During my absence, my wife had given birth to a son, and he was several weeks old when I returned. No name had yet been given him and I selected that of Elmo Judson, in honor of Ned Buntline; but this the officers and scouts objected to. Major Brown proposed that we should call him Kit Carson, and it was finally settled that that should be his name.

During the summer we made one or two more scouts and had a few skirmishes with the Indians: but nothing of any great importance transpired. In the fall of 1870, while I was a witness in a court martial at Fort D.A. Russell I woke up one morning and found that I was dead broke;--this is not an unusual occurrence to a frontiersman, or an author I may add, especially when he is endeavoring to kill time--to raise necessary funds I sold my race horse Tall Bull to Lieutenant Mason, who had long wanted him.

In the winter of 1870 and 1871 I first met George Watts Garland, an English gentleman, and a great hunter, whom I had the pleasure of guiding on several hunts and with whom I spent some weeks. During the winter I also took several parties out on the Loupe River country, hunting and trapping. Although I was still chief of scouts I did not have much to do, as the Indians were comparatively quiet, thus giving me plenty of time for sporting.

In the spring of 1871 several short scouting expeditions were sent out from Fort McPherson, but all with minor results.

About this time General Emory was considerably annoyed by petty offenses committed in the vicinity of the post, and as there was no justice of the peace in the neighborhood, he was anxious to have such an officer there to attend to the civilians; one day he remarked to me that I would make an excellent justice.

"General, you compliment me rather too highly, for I don't know any more about law than a government mule does about book-keeping," said I.

"That doesn't make any difference," said he, "for I know that you will make a good 'Squire." He accordingly had the county commissioners appoint me to the office of justice of the peace, and I soon received my commission.

One morning a man came rushing up to my house and stated that he wanted to get out a writ of replevin, to recover possession of a horse which a stranger was taking out of the country. I had no blank forms, and had not yet received the statutes of Nebraska to copy from, so I asked the man:

"Where is the fellow who has got your horse?"

"He is going up the road, and is about two miles away," replied he.

"Very well," said I, "I will get the writ ready in a minute or two."

I saddled up my horse, and then taking my old reliable gun, "Lucretia," I said to the man: "That's the best writ of replevin that I can think of; come along, and we'll get that horse, or know the reason why."

We soon overtook the stranger who was driving a herd of horses, and as we came up to him, I said:

"Hello, sir; I am an officer, and have an attachment for that horse," and at the same time I pointed out the animal.

"Well, sir, what are you going to do about it?" he inquired.

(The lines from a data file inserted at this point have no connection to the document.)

Computed values

Compound; Case; Theory; Remark; Result
layered hexagonal (held flat) Zn0.67Mg0.33O with uncompensated vacancies on 6.25% of the O sites; stress-free, one quasi-random Zn32Mg16O45 cell; r2SCAN+rVV10; -; "mean Bader charge of Zn 1.17 e; mean Bader charge of Mg 1.74 e; mean Bader charge of O -1.45 e"
gas-phase reaction SiCl3CH3 → SiCl2CH3 + Cl; -; RPBE//PBE0-D3(BJ); not checked against measurements; reaction enthalpy at 298 K 420.6 kJ/mol
AlBr2I adsorbed on Al-terminated Al3Ti(110); -; rev-vdW-DF2; this method missed its lab check; "adsorption energy (negative if bound) -2.28 eV; formation energy (against Al(s), HBr(g), HI(g) and H2(g)) -5.18 eV"
perovskite-phase SrTiO₃ with Ba occupying 3 of the Sr sites in 4 formula units; lowest arrangement found, (111) film at -2% biaxial strain, space group Pm, pseudocubic axes a ≤ b ≤ c; DFT (PBEsol); "the same calculation in PBEsol on the r2SCAN+rVV10 structure missed its lab check; for one orientation of the dopants"; "optical permittivity along a 6.29; optical permittivity along b 6.26; optical permittivity along c 6.26"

DFT results

| Compound | Space group | Functional | Bulk modulus B_0 [GPa] |
|---|---|---|---|
| YCoW2O8 | P-1 | r2SCAN+U | 158 |
| orthorhombic ordered ZnTe0.8S0.2 | No. 44 | r2SCAN+rVV10 | 56 |
| tetragonal La3 N6 Ti2 | No. 139 | r2SCAN | 163 |
| perovskite holmium scandate | - | r2SCAN | 182 |
| cubic C27 Co1 Si26 | No. 216 | r2SCAN | 224 |
| BaSrSb3 | Pnna | r2SCAN+rVV10 | 35 |
| cubic Ag1 In3 Sc4 | No. 229 | r2SCAN | 77 |
| monoclinic In1 Mo1 O4 | No. 13 | r2SCAN+rVV10 | 173 |
| Ba2NbN3 | C2/c | r2SCAN | 67 |
| cubic Au1 In1 Zr1 | No. 216 | r2SCAN | 119 |
| Hf6CoBi2 | P-62m | r2SCAN | 122 |
| tetragonal Ba1 Ga2 Mg2 N4 | No. 83 | r2SCAN+rVV10 | 131 |
| γ-CuTi-type TiAg | - | r2SCAN | 115 |
| monoclinic C3 La2 N6 | No. 15 | r2SCAN | 90 |
| Cd5TeSe4 | I-4 | r2SCAN+rVV10 | 51 |
| CrAu5 | Cmmm | r2SCAN | 144 |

Formula; Symmetry; Functional; G [GPa]; Young modulus [GPa]
MgAl4HfN6; Cm; r2SCAN; 94; 241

First-principles data

Mg(NO3)2·2H2O (P21/c), (100) surface, ending in O over H | r2SCAN+rVV10 | cleavage energy 30.8 meV/Å² | tensile surface stress averaged over directions -0.4 N/m
In2SrSe4 (Fddd), self-trapped hole | r2SCAN+rVV10 (remark: no self-trapped carrier was found) | trapping energy 0.00 eV
ScCuBaS3 (Cmcm), fluorine at the sulfur position, 4c site (0, 0.94, 0.25), most favorable growth conditions for this defect | r2SCAN with HSE06 band edges | formation energy with Fermi level in mid gap 1.21 eV
In2RuLi (Fm-3m), (111) facet, outermost layer Li, subsurface In | r2SCAN | work function 2.88 eV
chalcopyrite InAlAs2 (I-42d), interstitial Al | r2SCAN+rVV10 with HSE06 band edges | zero phonon line (electron capture at charge +3) 0.95 eV | relaxation energy (electron capture at charge +3) 0.08 eV | emission peak if radiative (electron capture at charge +3) 0.87 eV | emission width at 300 K (electron capture at charge +3) 0.15 eV
MnP4 (Cc), (001) facet, outermost layer P, subsurface P and Mn, from the bulk band edges | r2SCAN | electron affinity 4.56 eV
layered perovskite In2La2BaO7, nitrogen at the oxygen position, Wyckoff site 8h, x = 0, y = 0.5, z = 0.11 | r2SCAN with HSE06 band edges (remark: further charges may be stable) | transition level above valence band (+3/+2) 1.08 eV | transition level below conduction band (+3/+2) 3.00 eV | transition level above valence band (+2/+1) 1.10 eV | transition level below conduction band (+2/+1) 2.98 eV | transition level above valence band (+1/0) 1.12 eV | transition level below conduction band (+1/0) 2.96 eV
hexagonal Y2O3 (P-3m1), (0001) facet, outermost layer O, subsurface Y | r2SCAN | surface energy 0.91 J/m2; vs measured: Y2O3 (cubic, Ia-3): mean surface energy = 1.66 J/m² (surface enthalpy)
SmSeO3Cl (Pnma), chlorine-site vacancy, μi fixed by the host's decomposition phases | r2SCAN with HSE06 band edges (remark: further charges may be stable) | formation energy with Fermi level in mid gap 1.88 eV
W3Te2Se4 (P-6m2), Te on W's site, site 1a at 0 0 0 | DD-RSH-CAM (remark: further charges may be stable) | transition level above valence band (-1/-2) 1.00 eV | transition level below conduction band (-1/-2) 0.13 eV
zincblende MgS, sulfur-site vacancy | r2SCAN with HSE06 band edges | transition level above valence band (+2/+1) 2.24 eV | transition level below conduction band (+2/+1) 2.29 eV | transition level above valence band (+1/0) 2.47 eV | transition level below conduction band (+1/0) 2.05 eV
BaSi7N10 (Pc), nitrogen-site vacancy, Wyckoff position 2a (0.22, 0.16, 0.34) | r2SCAN with HSE06 band edges (remark: further charges may be stable) | emission width at 300 K (hole capture at charge 0) 0.67 eV
Ga5Fe (I4/mcm), (001) facet, outermost layer Ga, subsurface 2 Ga and, on the other side, outermost layer 2 Ga, subsurface Fe | r2SCAN | mean surface energy 1.01 J/m² | mean tensile surface stress averaged over directions 1.4 N/m
Heusler Cu2TiIn (Fm-3m), (111) surface, ending in half a plane of In over Cu | r2SCAN | tensile surface stress averaged over directions 2.6 N/m
Sm5Tl3 (I4/mcm), (110) surface, ending in 2 Sm over Tl and, on the other side, ending in Sm2Tl2 over 2 Sm | r2SCAN | mean surface energy 1.11 J/m² | mean tensile surface stress averaged over directions 0.6 N/m
c-BN, beryllium at the boron position adjacent to sulfur at the nitrogen position | HSE06 | binding energy (positive if they attract) (Fermi level at the valence band's top) 0.78 eV | binding energy (positive if they attract) (Fermi level at mid-gap) 0.78 eV | binding energy (positive if they attract) (Fermi level at the conduction band's bottom) 0.78 eV | binding energy (positive if they attract) (between neutral defects) 6.58 eV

First-principles data

DFT-PBEsol predicts that a Ge atom occupying a Ga lattice site (next to 3 As and 1 P) in Ga2AlPAs2 in C2, No. 5 (1 of 12 replaced) has a calculated maximum gap around the Fermi energy of 0.694 eV and a calculated E_gap (HOMO-LUMO) of 0.000 eV.
MACE-MPA-0 (machine-learned potential) gives a neutral In-on-Cu antisite (site 2 of 2) in Cu6InGa in P-6m2 (24-atom cell, from the pure elements) a formation enthalpy of 0.78 eV.
r2SCAN+SOC predicts that WAl in P4/nmm, No. 129 has a DOS within ~0.2 eV of E_F of 0.438 states/eV per atom and an average band velocity magnitude at E_F of 4.509 10⁵ m/s.
optPBE-vdW gives Nb substituting for Np in NpSi2 in C2/c (1 in 8) a DOS within ~0.4 eV of E_F of 1.505 states/eV per atom, a spin polarisation in the vicinity of the Fermi level of 8.20 %, a total magnetic moment per cell of 3.914 μB and a largest on-site spin moment of 3.533 μB.
DFT-HSE06 predicts that PtPd8As2 in C2/m, No. 12 (remark: doubtful: it includes the strain energy of another functional's geometry) has an E_form of -0.37 eV/atom.
DFT-PBEsol predicts that a 2D sheet of Te2SeO7 has an E_vac − E_VBM of 8.12 eV.
DFT (LDA) gives a Cu atom occupying an Au lattice site in Ta4AuSiC2 in P-6m2, No. 187 (1 of 4 replaced) (remark: doubtful: it includes the strain energy of another functional's geometry) a substitutional energy of 0.91 eV.
DFT-PBEsol predicts that a S atom occupying a Se lattice site in Ni5InSe in P4/mmm, No. 123 (1 of 4 replaced) has a substitutional energy of -0.79 eV.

{"compound": "ordered Sc₀.₂₅Ga₀.₅Al₀.₂₅N", "space_group": "I4̄", "method": "DFT (PBEsol)", "E_form [eV atom⁻¹]": -1.05}
{"compound": "Ba₁₀CaLa", "space_group": "I4/mmm", "method": "AM05", "E_form [eV atom⁻¹]": 0.04}
{"compound": "Li2InGaSe4", "space_group": "I-4", "method": "MACE-MPA-0 (machine-learned potential)", "E_form [eV atom⁻¹]": -0.91}
{"compound": "Mg3HgS4", "space_group": "P-43m", "method": "DFT (PBEsol)", "E_form [eV atom⁻¹]": -1.11}
{"compound": "Rb2ZnF6", "space_group": "Fm-3m", "method": "r2SCAN meta-GGA", "E_form [eV atom⁻¹]": -2.19}
{"compound": "PtS₂Cl₂", "space_group": "C2/m", "method": "LAK", "remark": "doubtful: it includes the strain energy of another functional's geometry", "E_form [eV atom⁻¹]": -0.52}
{"compound": "TiBr₃ (titanium tribromide)", "space_group": "R3̄", "method": "r2SCAN meta-GGA", "remark": "doubtful: it includes the strain energy of another functional's geometry", "E_form [eV atom⁻¹]": -1.58, "observed": "formation enthalpy -551.9 kJ/mol, or -1.43 eV/atom (trigonal, 298 K)"}
{"compound": "Mn₂Ni₃Cu", "space_group": "P4/mmm", "method": "r2SCAN meta-GGA", "E_form [eV atom⁻¹]": -0.13}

"I propose to take you and the horse back to the post," said I.

"You can take the horse," said he, "but I haven't the time to return with you."

"You'll have to take the time, or pay the costs here and now," said I.

"How much are the costs?"

"Twenty dollars."

"Here's your money," said he, as he handed me the greenbacks.

I then gave him a little friendly advice, and told him that he was released from custody. He went on his way a wiser and a poorer man, while the owner of the horse and myself returned to the fort. I pocketed the twenty dollars, of course. Some people might think it was not a square way of doing business, but I didn't know any better just then. I had several little cases of this kind, and I became better posted on law in the course of time, being assisted by Lieutenant Burr Reilly, of the Fifth Cavalry, who had been educated for a lawyer.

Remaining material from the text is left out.